Spain still dreams of mega-casino despite U.S. probes

MADRID, Aug 21 (Reuters) - U.S investigations have not dampened enthusiasm for Las Vegas Sands Corp in Madrid and Barcelona, as the cities vie to host a gambling complex the casino firm claims will trigger a jobs bonanza in a country where one in four is out of work.

Regulators in the state of Nevada are investigating if Las Vegas Sands broke bribery laws in China, two sources said earlier this month. That follows two existing probes by the U.S. Department of Justice and the Securities and Exchange Commission.

Authorities in Spain’s two biggest cities are taking a hands-off view of the probes, mindful of the boost that the Eurovegas casino project and its estimated 15 billon euros of investments would bring to an ailing economy whose Achilles’ heel is Europe’s highest unemployment rate.

Madrid Mayor Ana Botella, a staunch Eurovegas supporter, recently told reporters: “This issue doesn’t affect us because really we don’t know anything about these investigations.”

“We don’t assess private companies abroad,” a spokesman for the Treasury of the Community of Madrid, the region that includes the capital, told Reuters.

The government of Catalonia, the coastal region that is home to Spain’s second city, declined to comment on the probes. A spokeswoman said the project continued on track in the run-up to the firm’s decision, due in September.

Madrid and Barcelona have been on months-long charm offensives since Las Vegas Sands Chairman Sheldon Adelson proposed building the 12-hotel, six-casino complex in one of the cities, investing $18.5 billion. He visited potential sites early in 2012.
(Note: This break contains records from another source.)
ML estimates for known or invented materials:

- a-Se₆₇Sb₂₃Sr₁₀: ML-r2SCAN+rVV10 (remark: a learned potential made the glass) E-modulus 20.9 GPa
- a-Se₇₉In₂₁: ML-r2SCAN+rVV10 (remark: a learned potential made the glass) E-modulus 21.4 GPa
- amorphous Al₂O₃/TiO₂-doped HfO₂ (14.9 mol% Al₂O₃ and 6.9 mol% TiO₂): ML-r2SCAN+rVV10 (remark: a learned potential made the glass) E-modulus 151 GPa
- amorphous Sb13In48Se28S11: ML-r2SCAN+rVV10 (remark: a learned potential made the glass) E-modulus 38.1 GPa
- amorphous Zr73Ir22Fe5: ML-r²SCAN (remark: a learned potential made the glass; the modulus is about 15% above a fully relaxed glass's) E-modulus 79 GPa
- Cr₉₂P₈ metallic glass: ML-r²SCAN (remark: a learned potential made the glass; the modulus is about 15% above a fully relaxed glass's) E-modulus 129 GPa
- amorphous In43Si31S26 oxide: ML-r2SCAN+rVV10 (remark: a learned potential made the glass) E-modulus 67 GPa
- a-ZrO₂-HfO₂-Sc₂O₃ (46.2 mol% HfO₂ and 7.5 mol% Sc₂O₃, balance ZrO₂): ML-r2SCAN+rVV10 (remark: a learned potential made the glass) E-modulus 143 GPa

Adelson, whose company draws most of its revenue from Macau, the gambling capital of the world and the only area of China where casinos are legal, has become an increasingly prominent political figure in the U.S. over the past year as a large financial supporter of Republican presidential candidates.


For Spain’s politicians, poor economic health makes Adelson’s proposal difficult to resist.

The country has already accepted a 100 billion euro bailout for its stricken financial sector and Prime Minister Mariano Rajoy has indicated Spain could ask for more European Union aid as borrowing costs stay punishingly high and the economy shrinks.

Tourism is a sector Spain already excels in - it accounts for around 10 percent of the country’s economic output and is one of the only drivers of growth.

Eurovegas would tap into that, and Las Vegas Sands claims the project would eventually create a quarter of a million jobs in Spain.

But community and environmental groups are opposed. Activists have cited fears it would encourage corruption and illegal activities, and questioned how beneficial it would really be in swelling state coffers and providing jobs.

Last week a small leftist party in Catalonia, ICV-EUiA, called for Adelson to appear before the Catalonian legislature to answer questions about the investigations. But without support from other parties, which has not emerged, the petition is unlikely to go anywhere.

The government in Madrid has considered special tax laws and relaxing an indoor smoking ban to lure Adelson’s investment, according to local media reports.